What’s interesting is that, with the exception of premium sites like Hulu or Netflix, YouTube has a lot of the same content as its competitors. It’s a blessing and a curse: being a one-stop shop means you have to somehow match users with the right content at the right time.

Today’s announcement of YouTube Gaming, a standalone app and site focused on video game related content, shows the company isn’t sitting idly by while outside forces steal attention away from its massive library of content. By building a product around a specific vertical, it can build an experience untarnished by the random viewing habits that can throw off its recommendation algorithms.
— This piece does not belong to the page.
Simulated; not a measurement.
{"formula": "CuScF5", "space_group": "C2/c", "property": "phonon spectrum", "method": {"name": "harmonic phonons by finite displacements in r²SCAN", "program": "The DFT code for the forces and phonopy 4.13 for the interpolation, with our own scripts for the force constants and sums", "known_error": "In our tests of r²SCAN on magnetic insulators, mostly with a U, the highest optical frequency at Γ, without any longitudinal shift, was typically 1% from the measured one and at worst 35% (17 crystals), and the entropy, which lacks the spins' part, up to 22% too low (4)."}, "notes": ["The force constants are from frozen waves at 6 distinct wavevectors, on a superlattice that is at least 10 Å across.", "The LO–TO splitting is from Born charges and ε∞ found by perturbation theory with PBEsol+U, on the crystal as relaxed in PBEsol+U, with a U of 7 eV on Cu, so the longitudinal modes and the highest frequency are less sure than the rest.", "The optical frequencies at Γ are without the shift of the longitudinal modes.", "The sums over the modes are given whether or not the crystal survives to each temperature, and leave out anharmonicity, thermal expansion and the spins' part.", "An instability between the calculated wavevectors could be missed, as could a weak one to a uniform strain.", "The Debye temperature is that of a Debye spectrum with the same mean frequency, and can lie far from the usual one, which rests on the sound waves.", "The dispersion's lines are in the reciprocal axes of the conventional cell, and run from Γ up to the wave that doubles the primitive cell. A point with * is interpolated, which is least sure for the lowest branches, and can make a real mode imaginary. At ζ = 0 the longitudinal modes have their shift for that direction.", "Wavevectors q are in the reciprocal axes of the conventional cell.", "The remaining notes are on the crystal's structure and ground state.", "r²SCAN can choose the wrong magnetic order, or give one to a crystal that really has none."], "caution": "The crystal's structure or ground state is in some doubt; see the notes after the results.", "structure": {"cell": {"a": 8.229, "b": 6.948, "c": 6.753, "beta": 111.52}, "sites": [["Cu", "4a", 0, 0, 0], ["Sc", "4e", 0, 0.445, 0.25], ["F", "4e", 0, 0.1321, 0.25], ["F", "8f", 0.015, 0.3335, 0.9582], ["F", "8f", 0.2394, 0.0494, 0.6353]], "relaxed_in": "r²SCAN", "starting_structure": "a calculated one from the Alexandria database"}, "values": {"has_imaginary_modes": false, "highest_frequency_cm-1": 707, "optical_frequencies_at_gamma_cm-1": [45, 78, 90, 102, 114, 130, 138, 158, 167, 179, 187, 201, 216, 216, 218, 242, 244, 249, 255, 256, 274, 291, 293, 296, 353, 356, 357, 368, 383, 385, 391, 441, 465, 476, 533, 543, 582, 593, 599], "highest_longitudinal_frequency_at_gamma_cm-1": 707, "frequencies_at_zone_boundary_cm-1": {"q = (1/2, 1/2, 0)": [43, 73, 85, 89, 107, 109, 116, 136, 143, 147, 150, 156, 165, 167, 187, 200, 205, 216, 218, 223, 234, 265, 284, 286, 289, 298, 324, 337, 339, 359, 372, 387, 424, 433, 436, 457, 501, 538, 543, 588, 615, 634], "q = (0, 0, 1/2)": [63, 63, 87, 87, 93, 93, 106, 106, 135, 135, 149, 149, 181, 181, 194, 194, 218, 218, 234, 234, 259, 259, 267, 267, 316, 316, 338, 338, 349, 349, 371, 371, 426, 426, 460, 460, 495, 495, 597, 597, 605, 605], "q = (1/2, 1/2, 1/2)": [65, 80, 86, 96, 101, 111, 112, 119, 128, 138, 155, 160, 174, 183, 190, 198, 209, 221, 232, 235, 242, 253, 267, 274, 296, 300, 343, 351, 362, 364, 371, 385, 413, 426, 453, 454, 489, 508, 573, 594, 596, 616], "q = (1, 0, 0)": [73, 77, 78, 84, 94, 112, 128, 128, 134, 136, 162, 163, 176, 181, 185, 209, 215, 227, 227, 238, 245, 251, 252, 265, 282, 287, 319, 350, 354, 368, 384, 388, 395, 430, 465, 472, 489, 534, 542, 589, 596, 605], "q = (1, 0, 1/2)": [96, 96, 110, 110, 125, 125, 131, 131, 142, 142, 162, 162, 166, 166, 185, 185, 212, 212, 225, 225, 236, 236, 245, 245, 317, 317, 341, 341, 369, 369, 378, 378, 426, 426, 443, 443, 508, 508, 567, 567, 614, 614]}, "dispersion_cm-1": {"(ζ, 0, 0)": {"ζ = 0": [0, 0, 0, 45, 78, 90, 102, 114, 132, 138, 159, 167, 179, 187, 201, 216, 217, 218, 242, 244, 252, 255, 274, 277, 291, 293, 296, 353, 356, 357, 368, 385, 391, 391, 441, 465, 476, 534, 582, 593, 599, 707], "ζ = 1/2*": [50, 53, 54, 85, 95, 107, 115, 137, 142, 144, 149, 159, 165, 171, 190, 203, 210, 211, 230, 239, 255, 264, 274, 275, 276, 307, 339, 353, 355, 356, 373, 377, 389, 395, 447, 458, 522, 534, 543, 581, 598, 672], "ζ = 1": [73, 77, 78, 84, 94, 112, 128, 128, 134, 136, 162, 163, 176, 181, 185, 209, 215, 227, 227, 238, 245, 251, 252, 265, 282, 287, 319, 350, 354, 368, 384, 388, 395, 430, 465, 472, 489, 534, 542, 589, 596, 605]}, "(0, ζ, 0)": {"ζ = 0": [0, 0, 0, 45, 78, 90, 104, 114, 130, 158, 160, 167, 179, 198, 201, 216, 217, 218, 244, 249, 249, 255, 256, 274, 291, 293, 296, 353, 356, 357, 368, 383, 385, 441, 465, 467, 533, 533, 543, 582, 593, 610], "ζ = 1/2*": [56, 67, 82, 96, 96, 106, 113, 119, 135, 146, 150, 153, 167, 184, 197, 207, 209, 223, 234, 239, 241, 251, 253, 274, 289, 290, 306, 326, 339, 358, 392, 410, 432, 442, 444, 457, 513, 540, 546, 581, 589, 611], "ζ = 1": [73, 77, 78, 84, 94, 112, 128, 128, 134, 136, 162, 163, 176, 181, 185, 209, 215, 227, 227, 238, 245, 251, 252, 265, 282, 287, 319, 350, 354, 368, 384, 388, 395, 430, 465, 472, 489, 534, 542, 589, 596, 605]}, "(0, 0, ζ)": {"ζ = 0": [0, 0, 0, 45, 78, 90, 102, 114, 130, 138, 165, 167, 179, 187, 209, 217, 218, 220, 242, 244, 250, 255, 274, 281, 291, 293, 296, 356, 357, 368, 381, 385, 391, 441, 453, 465, 476, 538, 582, 593, 599, 615], "ζ = 1/4*": [42, 52, 55, 78, 78, 95, 109, 110, 127, 138, 146, 167, 183, 185, 188, 206, 211, 219, 231, 240, 257, 266, 272, 297, 302, 304, 315, 316, 362, 368, 373, 378, 408, 437, 455, 466, 477, 521, 590, 595, 600, 612], "ζ = 1/2": [63, 63, 87, 87, 93, 93, 106, 106, 135, 135, 149, 149, 181, 181, 194, 194, 218, 218, 234, 234, 259, 259, 267, 267, 316, 316, 338, 338, 349, 349, 371, 371, 426, 426, 460, 460, 495, 495, 597, 597, 605, 605]}}, "density_of_states": {"bin_width_cm-1": 40, "percent_of_modes": [0, 5, 11, 11, 9, 11, 9, 6, 7, 7, 4, 5, 3, 3, 5, 3, 0, 0]}, "mean_frequency_cm-1": 283, "mean_frequency_by_element_cm-1": {"Cu": 217, "Sc": 301, "F": 293}, "debye_temperature_of_the_mean_frequency_K": 543, "widest_gap_cm-1": 0, "zero_point_energy_meV_per_atom": 52.7, "vibrational_free_energy_meV_per_atom": {"50 K": 52, "100 K": 50, "200 K": 39, "298 K": 18, "600 K": -83, "1000 K": -275}, "vibrational_entropy_J_per_K_mol_atoms": {"50 K": 1.8, "100 K": 6.5, "200 K": 16.1, "298 K": 23.8, "600 K": 39.6, "1000 K": 52.0}, "isochoric_heat_capacity_J_per_K_mol_atoms": {"50 K": 3.9, "100 K": 10.1, "200 K": 17.6, "298 K": 20.9, "600 K": 23.8, "1000 K": 24.5}, "isochoric_specific_heat_at_298_K_J_per_g_K": 0.717, "mean_on_site_force_constant_N_per_m": {"Cu": 250, "Sc": 287, "F": 126}, "rms_displacement_along_one_axis_at_298_K_Å": {"Cu": 0.089, "Sc": 0.076, "F": 0.122}, "rms_displacement_along_one_axis_at_0_K_Å": {"Cu": 0.043, "Sc": 0.041, "F": 0.066}, "rms_displacement_by_axis_at_298_K_Å": {"Cu": {"a": 0.076, "b": 0.106, "c": 0.087}, "Sc": {"a": 0.072, "b": 0.083, "c": 0.077}, "F": {"a": 0.125, "b": 0.123, "c": 0.119}}}, "ground_state": {"method": "r²SCAN", "program": "dft", "energy_above_hull_meV_per_atom": 33, "magnetic_order": "antiferromagnetic"}, "notes_on_the_results": {"notes": ["The zone's boundary is listed only where a wave doubles the cell. The softest mode there has 99% of its kinetic energy on F. F moves furthest.", "The spectrum has no gap wider than 6 cm⁻¹.", "The forces are those of its calculated antiferromagnetic order at 0 K.", "The remaining notes are on the crystal's structure and ground state.", "Without a U, the gap in r²SCAN of a compound with moments on an open d shell can be several times too narrow."]}, "run_times": {"this_property": ["r²SCAN single point, 107 runs (spin-polarised): from 16 s (14 atoms, 144 k-points) to 83 s (28 atoms, 72 k-points) on 16 vCPUs, summing to 68 min.", "PBEsol+U single point, 4 runs (14 atoms, spin-polarised): from 7 s (32 k-points, light settings) to 13 s (60 k-points) on 4 vCPUs, summing to 39 s.", "PBEsol+U single point (14 atoms, 243 k-points, spin-polarised): 19 s on 16 vCPUs (AMD EPYC).", "PBEsol+U search for the lowest filling of the orbitals, 2 runs (14 atoms, 18 k-points, spin-polarised, light settings): 8 to 17 s each on 4 vCPUs.", "PBEsol+U relaxation (14 atoms, 60 k-points, spin-polarised, 6 steps): 13 s on 16 vCPUs (AMD EPYC).", "PBEsol+U single point with band energies, 2 runs (14 atoms, 243 k-points, spin-polarised): 21 s (bands at 209 k-points) and 23 s (bands at 87 k-points) on 16 vCPUs (AMD EPYC).", "PBEsol+U DFPT permittivity and Born charges with their ground state (14 atoms, 60 k-points, further k-points of its own for the field's response, spin-polarised): 34 s on 16 vCPUs (AMD EPYC).", "phonopy, phonon spectrum and thermal properties from given force constants (14 atoms): 5 s on 4 vCPUs (AMD EPYC).", "phonopy, phonon density of states from given force constants (14 atoms): 2 s on 4 vCPUs (AMD EPYC).", "phonopy, phonon dispersion from given force constants (14 atoms): 1 s on 4 vCPUs (AMD EPYC).", "Together these used 19 vCPU-hours."]}}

Much like Twitch, YouTube Gaming has pages dedicated to specific games — more than 25,000 of them. Each page shows collections of channels, videos, and live streams featuring content from or related to that title. Users will be able to follow these pages to see new videos as popular creators release them or as new creators hit it big, taking some of the difficulty out of finding and subscribing to interesting videos.

In addition to the details released today, YouTube says it’ll be rolling out changes to its livestreaming tool to simplify the broadcasting experience. Streamers will no longer be required to schedule a live video ahead of time, and a single link will point to a user’s live streams so users don’t have to share new links across their social channels every time they go live.

YouTube Gaming will be available in the U.S. and U.K. this summer. The Google-owned company declined to pin down a precise date.